Students of the Game: The Big Ten tied for the lead among all Football Bowl Subdivision (FBS) conferences with five student-athletes named to the ESPN Academic All-America first or second teams in football. The Big Ten has now led all FBS conferences in Academic All-Americans for six straight seasons, with 48 football honorees over that time span. The Big Ten also tied for the lead among all conferences with four first-team selections. The Big Ten's total of five Academic All-Americans was tied with the Big 12 for the lead among all FBS conferences and ranked second only to the nine selections from the Missouri Valley Conference of the Football Championship Subdivison. The Big Ten and Missouri Valley both produced a conference-best four first-team honorees, followed by three first-team selections from the Big 12. Penn State led the country with three first-team Academic All-Americans.
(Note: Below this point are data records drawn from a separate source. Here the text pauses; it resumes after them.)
1. RuOsSe4 [P2/m], neutral Os vacancy, 24-atom cell, from the pure elements: hybrid DFT (HSE06) (remark: doubtful: it includes the strain energy of another functional's geometry) defect formation enthalpy ΔH$_{f}$ 2.38 eV
2. B$_{5}$PAs$_{2}$Sb$_{2}$ [Imm2, #44], neutral O interstitial, supercell size: 50 atoms, reference: pure elements: MACE-MPA-0 (machine-learned potential) defect formation enthalpy ΔH$_{f}$ -1.35 eV
3. GaAlNAs [P2221], neutral Ga vacancy, 32-atom cell, from the pure elements: r2SCAN+D3(BJ)-ATM defect formation enthalpy ΔH$_{f}$ 1.23 eV
4. Na$_{2}$SVO$_{4}$F$_{3}$ [P$\bar{1}$, #2], neutral missing Na atom (next to 2 F and 5 O), supercell size: 44 atoms, reference: pure elements: DFT (r2SCAN) defect formation enthalpy ΔH$_{f}$ 3.66 eV
5. Ca2Mg3Zn [R-3m], neutral O interstitial, 24-atom cell, from the pure elements: DFT-PBEsol (remark: doubtful) defect formation enthalpy ΔH$_{f}$ -4.70 eV
6. Ru-Co-Rh-Al compound Ru$_{3}$CoRh$_{2}$Al$_{6}$ [Cmmm, #65], neutral missing Ru atom (site 1 of 2), supercell size: 36 atoms, reference: pure elements: MACE-MPA-0 (machine-learned potential) defect formation enthalpy ΔH$_{f}$ 1.65 eV
7. cesium cadmium chloride Cs$_{3}$CdCl$_{5}$ [I4/mcm, #140], neutral missing Cs atom (8-fold site), supercell size: 36 atoms, reference: pure elements: r2SCAN+D4 (remark: doubtful: it includes the strain energy of another functional's geometry) defect formation enthalpy ΔH$_{f}$ 5.56 eV
8. zirconium titanium nitride Zr$_{5}$TiN$_{6}$ [P$\bar{3}$m1, #164], neutral O interstitial, supercell size: 36 atoms, reference: pure elements: r2SCAN+rVV10 defect formation enthalpy ΔH$_{f}$ -0.73 eV
9. Pt-Pd-Cu compound Pt$_{4}$PdCu$_{4}$ [I4/mmm, #139], neutral H interstitial, supercell size: 27 atoms, reference: pure elements: DFT-PBEsol defect formation enthalpy ΔH$_{f}$ 0.10 eV
10. Co-Ag-Cu compound Co$_{3}$Ag$_{2}$Cu$_{3}$ [Cm, #8], neutral missing Cu atom (next to 3 Ag, 5 Co and 4 Cu), supercell size: 24 atoms, reference: pure elements: DFT (r2SCAN) defect formation enthalpy ΔH$_{f}$ 0.87 eV
11. SnAg$_{2}$SbTe$_{4}$ [P2/m, #10], neutral Te-on-Sb antisite defect, supercell size: 32 atoms, reference: pure elements: hybrid DFT (HSE06) (remark: doubtful: it includes the strain energy of another functional's geometry) defect formation enthalpy ΔH$_{f}$ 0.71 eV
12. Cr$_{4}$GeSe$_{8}$ [F$\bar{4}$3m, #216], neutral Ge-on-Se antisite defect (3-fold site), supercell size: 26 atoms, reference: pure elements: hybrid DFT (HSE06) (remark: doubtful: it includes the strain energy of another functional's geometry) defect formation enthalpy ΔH$_{f}$ 3.54 eV
13. Mg5Y6Bi [Immm], neutral Y vacancy (next to 1 Bi, 7 Mg and 6 Y), 24-atom cell, from the pure elements: hybrid DFT (HSE06) (remark: doubtful: it includes the strain energy of another functional's geometry) defect formation enthalpy ΔH$_{f}$ 1.64 eV
14. CaYAgAl [F-43m], neutral Al-on-Ag antisite, 32-atom cell, from the pure elements: hybrid DFT (HSE06) (remark: doubtful: it includes the strain energy of another functional's geometry) defect formation enthalpy ΔH$_{f}$ -0.17 eV
15. sodium lithium iridium oxide Na$_{2}$Li$_{2}$IrO$_{4}$ [C2/m, #12], neutral missing O atom (3-fold site), supercell size: 27 atoms, reference: pure elements: DFT-PBEsol defect formation enthalpy ΔH$_{f}$ 3.55 eV
16. Ti3Te [Pm-3n], neutral B interstitial, 32-atom cell, Ti-rich: DFT (LDA) (remark: doubtful: it includes the strain energy of another functional's geometry) defect formation enthalpy ΔH$_{f}$ 1.37 eV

The Academic All-America first-team honorees from the Big Ten are the Penn State trio of Chris Colasanti, Pete Massaro and Stefen Wisniewski and Purdue's Kyle Adams, while fellow Boilermaker Joe Holland was named to the second team. Wisniewski was one of four student-athletes to earn first-team accolades for the second straight season. To be eligible for the award, a player must be in at least his second year of athletic eligibility, be a first-team or key performer and carry a cumulative 3.30 grade point average (GPA).